Chopped Niman Ranch Double Smoked Uncured Bacon rendering away. See the liquid pooling in the pan? That’s all fat from the bacon, I didn’t add a drop. If you’re planning to add meat to your hash, don’t cut it so small – I only chopped it this way to render out the fat and reserve the crispy bacon bits for my cats because they lovelovelove them. (Yes I’m a crazy cat lady. Don’t judge.) For you, large 1” dice/chunks would be a good call.
Okay, I think we’ve covered all the major elements. The spices and herbs are intended to complement the ingredients I used, but again, feel free to adjust/substitute/omit according to your taste. One specific item worth mentioning – the sherry vinegar. It’s one of my absolute favorite ingredients, and a fabulous finisher for this hash. If you don’t have it or don’t like it, you can substitute red wine vinegar; it’s not the same, but it’ll do. I wouldn’t forgo the vinegar entirely as it contributes a lovely acidity that rounds out the flavors and ties everything together, but if you’re totally anti-vinegar try a squeeze of fresh lemon or lime instead.
Now get cooking!
- 2 tablespoons olive oil, coconut oil or ghee*
- 1 large organic sweet potato (about 1 lb), scrubbed and diced (peeled if not organic)
- 1 medium onion (about 8 oz), diced
- Kosher salt
- 1 small sweet bell pepper (4-6 ounces), diced
- 1-2 jalapeño or serrano chiles, finely diced (ribs and seeds removed first if you want less heat)
- 1 teaspoon minced garlic
- 1 teaspoon finely chopped fresh rosemary
- 1 teaspoon finely chopped fresh sage
- 1 teaspoon toasted ground cumin seed
- ½ teaspoon toasted ground coriander seed
- ½ teaspoon sweet smoked paprika
- Freshly ground black pepper
- 16 oz cooked (about 2 cups) white beans** - I suggest cannellini, lima or great northern
- 1 small bunch chard (any variety) washed and dried, leaves sliced into ribbons, stems diced
- 1 cup shredded cabbage
- 1 tablespoon minced chives
- 1 tablespoon finely chopped parsley
- Aged sherry vinegar for drizzling
- Optional: ¼ cup freshly grated or shredded Parmigiano or vegan cheese
- In a large cast iron or stainless skillet, heat 1 tablespoon oil or ghee (or rendered pork fat) over medium-high heat until shimmering. Add diced sweet potato and a pinch of salt, and cook for 7-8 minutes, tossing occasionally, until nicely browned in spots and beginning to crisp.

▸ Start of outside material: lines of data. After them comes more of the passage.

Calculated properties

| Formula | Space group | Case | Functional | Remark | Result |
|---|---|---|---|---|---|
| orthorhombic Sn5Pb3Si2 | Imm2, No. 44 | -4.5% (010) biaxial strain, out-of-plane dimension fixed | SevenNet-0 (machine-learned potential) | doubtful: it relaxed to a cell whose proportions differ from the given one's by over 8% | energy relative to the unstrained structure 41.13 meV/atom; mean in-plane stress (negative in compression) -4.557 GPa |
| orthorhombic InGa3Al2N6 | C222, No. 21 | ε_biax = -3% in the (001) plane | PBEsol | - | energy relative to the unstrained structure 16.85 meV/atom; mean in-plane stress (negative in compression) -8.002 GPa |
| TiPt2S5Se | P3m1 | +2% biaxial strain in the (0001) plane | r2SCAN+D3(BJ) | - | energy relative to the unstrained structure 9.281 meV/atom; mean in-plane stress (negative in compression) 3.857 GPa |
| tetragonal Cs2ScI5 | P4/mmm, No. 123 | -1.5% [001] uniaxial strain | PBEsol | - | energy relative to the unstrained structure 1.192 meV/atom; longitudinal stress in uniaxial tension (+) or compression (−) -0.525 GPa |
| A15 Ti3Sb | - | ε_biax = -2.4% in the (001) plane | PET-OMat-S (machine-learned potential) | - | energy relative to the unstrained structure 12.04 meV/atom; mean in-plane stress (negative in compression) -4.811 GPa |
| rhombohedral Cr3Mo3Si2 | R-3, No. 148 | +1% [1-100] uniaxial strain | CHGNet 0.3.0 (machine-learned potential) | - | energy relative to the unstrained structure 0.662 meV/atom; longitudinal stress in uniaxial tension (+) or compression (−) 1.549 GPa |
| monoclinic W2Mo2NbCrC6 | Cm, No. 8 | ε_biax = -2.4% in the (001) plane | PET-OMAD-S (machine-learned potential) | - | energy relative to the unstrained structure 27.60 meV/atom; mean in-plane stress (negative in compression) -18.49 GPa |
| monoclinic Fe5Co3NiPd | Cm, No. 8 | under uniaxial strain of +1.5% in the [010] direction, other dimensions fixed | PBEsol | doubtful | energy relative to the unstrained structure 2.607 meV/atom |
| tetragonal Ni5CuGa4 | P4/mmm, No. 123 | -2.4% (001) biaxial strain, out-of-plane dimension fixed | PBEsol | doubtful | energy relative to the unstrained structure 16.15 meV/atom |
| rhombohedral CdHgS2 | R3m, No. 160 | +1.5% (10-10) biaxial strain, out-of-plane dimension fixed | r2SCAN | - | energy relative to the unstrained structure 4.626 meV/atom; mean in-plane stress (negative in compression) 1.866 GPa |
| tetragonal Zr3Co2Cu | P4/mmm, No. 123 | ε_biax = +0.5% in the (001) plane | MACE-MPA-0 (machine-learned potential) | - | energy relative to the unstrained structure 0.338 meV/atom; mean in-plane stress (negative in compression) 0.652 GPa |
| Ga4NP2As | Cm | -1.5% uniaxial strain along [001] | SOGGA | - | energy relative to the unstrained structure 1.779 meV/atom; longitudinal stress in uniaxial tension (+) or compression (−) -2.083 GPa |
| tetragonal LaZrPd6 | P4/mmm, No. 123 | -0.75% [100] uniaxial strain | MACE-MPA-0 (machine-learned potential) | - | energy relative to the unstrained structure 0.495 meV/atom; longitudinal stress in uniaxial tension (+) or compression (−) -1.191 GPa |
| rhombohedral V2CAs2 | R-3m, No. 166 | ε_biax = -0.75% in the (0001) plane | r2SCAN+D3(BJ) | - | energy relative to the unstrained structure 1.583 meV/atom; mean in-plane stress (negative in compression) -2.293 GPa |
| cubic perovskite SrTaO3 | Pm-3m | +4.5% biaxial strain in the (110) plane | PET-MAD-S 1.6 (machine-learned potential) | - | energy relative to the unstrained structure 45.36 meV/atom; mean in-plane stress (negative in compression) 11.51 GPa |
| orthorhombic Zr8Co3Cu | C222, No. 21 | ε_biax = -0.5% in the (010) plane | EAM (force field) | - | energy relative to the unstrained structure 0.573 meV/atom; mean in-plane stress (negative in compression) -1.021 GPa |
| RbFeGaF6 | P312 | +1.2% shear strain between [0001] and [1-100] | HSE06 | doubtful: the cells may differ in a second way, such as a distortion that only some of them made, so their differences needn't come from the stated change | energy relative to the unstrained structure 0.038 meV/atom |
| trigonal Cd7BeS6Se2 | P3m1, No. 156 | ε_biax = +1% in the (11-20) plane | MACE-MPA-0 (machine-learned potential) | - | energy relative to the unstrained structure 1.229 meV/atom; mean in-plane stress (negative in compression) 0.778 GPa |
| AuAgCl6 | P312 | +2.25% biaxial strain in the (0001) plane | PET-MAD-S 1.6 (machine-learned potential) | - | energy relative to the unstrained structure 3.546 meV/atom; mean in-plane stress (negative in compression) 1.026 GPa |
| monoclinic Cs4CdZnGe2 | C2/m, No. 12 | ε_biax = +1.5% in the (001) plane | PET-OMAD-S (machine-learned potential) | - | energy relative to the unstrained structure 1.318 meV/atom; mean in-plane stress (negative in compression) 0.364 GPa |
| rhombohedral GeSb6S10 | R-3m, No. 166 | ε_biax = -3% in the (0001) plane | rev-vdW-DF2 | - | energy relative to the unstrained structure 15.45 meV/atom; mean in-plane stress (negative in compression) -3.522 GPa |
| tetragonal Sr2ZrPt3Sb4 | P-4m2, No. 115 | ε_biax = +2.4% in the (001) plane | PBEsol | doubtful | energy relative to the unstrained structure 8.009 meV/atom |
| In4AsPSb2 | I-4 | +0.75% shear strain between [001] and [110] | SG4 | - | energy relative to the unstrained structure 0.158 meV/atom; shear component of the stress tensor 0.224 GPa |
| tetragonal Ni3Ga | I4/mmm, No. 139 | +0.75% [110] uniaxial strain | PET-MAD-S 1.6 (machine-learned potential) | - | energy relative to the unstrained structure 0.314 meV/atom; longitudinal stress in uniaxial tension (+) or compression (−) 1.273 GPa |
A N substitutional on C (N_C) (next to 3 Nb and 1 Si) in NbSiC2 (R3m) (1 in 14) was studied in PBE, where its density of states within about 0.4 eV of the Fermi level equals 0.419 states/eV per atom.

Within PBE, a neutral Se vacancy (3-fold site) in Nb2Se3 (P-1) (30-atom cell) is found to have a density of states within about 0.4 eV of the Fermi level of 0.513 states/eV per atom.

A neutral Bi-site vacancy (V_Bi) in Rb3Bi (P63/mmc) (24-atom cell) was studied in PBE+D3(BJ), where its density of states within about 0.4 eV of the Fermi level equals 0.289 states/eV per atom.

Within PBEsol, a neutral Sb-site vacancy (V_Sb) (next to 6 Mn, 1 Ni and 3 Pt) in Mn3PtNi2Sb3 (P3m1) (36-atom cell) is found to have a density of states within about 0.4 eV of the Fermi level of 0.370 states/eV per atom, a spin polarisation near the Fermi level of 39.71 %, a net spin moment of the cell of 48.46 μB and a largest spin moment on one atom of 3.831 μB.

A neutral Mg-on-Sn antisite (6-fold site) in Mg2Sn2As3 (R3m) (28-atom cell) was studied in PBE, where its density of states within about 0.4 eV of the Fermi level equals 0.344 states/eV per atom.

A Pb substitutional on Al (Pb_Al) (next to 4 Ag and 8 Al) in AgAl3 (Cmmm) (1 in 24) was studied in BLYP, where its density of states within about 0.4 eV of the Fermi level equals 0.346 states/eV per atom.

AgAu (P4/mmm) was studied in WC, where its density of states within about 0.4 eV of the Fermi level equals 0.262 states/eV per atom.

Within PBE, BaSrCd2 (Fm-3m) is found to have a density of states within about 0.4 eV of the Fermi level of 0.814 states/eV per atom, a shear modulus (Hill average) of 13.41 GPa, a Young's modulus (Hill average) of 33.44 GPa, a highest zone-centre vibration of the computed cell of 94.58 cm⁻¹, a Drude plasma energy (mean over directions) of 3.860 eV and a resistivity times mean free path, ρλ (mean over directions) of 18.82 10⁻¹⁶ Ω m².

A neutral interstitial H atom (H_i) in W3Mo2 (I4/mmm) (25-atom cell) was studied in r2SCAN (remark: doubtful), where its density of states within about 0.4 eV of the Fermi level equals 0.505 states/eV per atom.

Within PBE, a neutral interstitial H atom (H_i) in bcc V (32-atom cell) is found to have a density of states within about 0.4 eV of the Fermi level of 1.534 states/eV per atom.

Ag2Cd (P63/mmc) was studied in r2SCAN, where its density of states within about 0.4 eV of the Fermi level equals 0.314 states/eV per atom.

Within LAK, PtRhCo4Ni2Al8 (I4/mmm) is found to have a density of states within about 0.4 eV of the Fermi level of 0.313 states/eV per atom, a spin polarisation near the Fermi level of 12.68 % and a largest spin moment on one atom of 1.044 μB.

A Ge substitutional on Al (Ge_Al) in fluorite-type Al2Cu (6.25% Ge) was studied in PBEsol, where its density of states within about 0.4 eV of the Fermi level equals 0.283 states/eV per atom.

Within PBE, a neutral Ir antisite on the W site (Ir_W) in WIrO4 (Cmmm) (24-atom cell) is found to have a density of states within about 0.4 eV of the Fermi level of 0.334 states/eV per atom.

Within GFN1-xTB (tight binding), Mo3ReS8 (Pmm2) (remark: doubtful: it relaxed to a cell whose proportions differ from the given one's by over 8%) is found to have a density of states within about 0.4 eV of the Fermi level of 0.228 states/eV per atom, a shear modulus (Hill average) of 19.41 GPa, a Young's modulus (Hill average) of 51.75 GPa and a Poisson's ratio (Hill average) of 0.333.

Within PBEsol, a Pb substitutional on Sb (Pb_Sb) in SbTe2 (P-3m1) (1 in 9) is found to have a density of states within about 0.4 eV of the Fermi level of 0.596 states/eV per atom.

Within BLYP, an O substitutional on C (O_C) (site 2 of 3) in Hf2Ta3C5 (R-3m) (20% O) is found to have a density of states within about 0.4 eV of the Fermi level of 0.362 states/eV per atom.

A neutral C-site vacancy (V_C) in Ge7C (P3m1) (32-atom cell) was studied in LDA, where its density of states within about 0.4 eV of the Fermi level equals 0.195 states/eV per atom.

Within PBE, TiAl3O6 (R3) (remark: doubtful) is found to have a density of states within about 0.4 eV of the Fermi level of 0.320 states/eV per atom and a spin polarisation near the Fermi level of 98.85 %.

O substituting for N in In2NAs (R3m) (under -2% of biaxial strain in the (0001) plane (on the ordered crystal's own axes), 1 in 7) was studied in PBEsol, where its density of states within about 0.4 eV of the Fermi level equals 0.252 states/eV per atom.

Within PBE, a neutral C antisite on the N site (C_N) (site 3 of 3) in Zr6CN3 (R3) (30-atom cell) is found to have a density of states within about 0.4 eV of the Fermi level of 0.576 states/eV per atom.

A neutral interstitial F atom (F_i) in WTiSe2Te2 (P-6m2) (24-atom cell) was studied in rev-vdW-DF2, where its density of states within about 0.4 eV of the Fermi level equals 0.469 states/eV per atom.

Within r2SCAN+D3(BJ), Ba3Ac (P63/mmc) is found to have a density of states within about 0.4 eV of the Fermi level of 1.679 states/eV per atom.

Within PBE, Hf on a lattice site (Hf_Li) in Li (Im-3m) (1 in 54) is found to have a density of states within about 0.4 eV of the Fermi level of 0.534 states/eV per atom.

- Add onion, bell pepper, chile, chard stems, and another pinch of salt. Continue to cook, stirring occasionally, until peppers begin to soften and onion is soft and translucent (about 5 minutes).
- Add remaining tablespoon of oil or ghee, garlic, thyme, sage, cumin, coriander, paprika, and 2-3 grinds of black pepper, toss or stir to combine, and cook for 1-2 more minutes.
- Add beans, chard leaves and cabbage, and cook until beans are heated through and chard and cabbage are wilted and tender, about 5 minutes. (You can add a tablespoon of water or stock and cover the pan with a lid to encourage wilting here if you’d like to.)
- Season to taste with salt and pepper, and divide among four plates or bowls. Garnish with chives and cheese, and finish each serving with a drizzle of good aged sherry vinegar. Dig in!
**To end up with 16 oz of cooked beans, start with one cup or 227 grams dried beans. You may also substitute canned beans that have been drained and rinsed.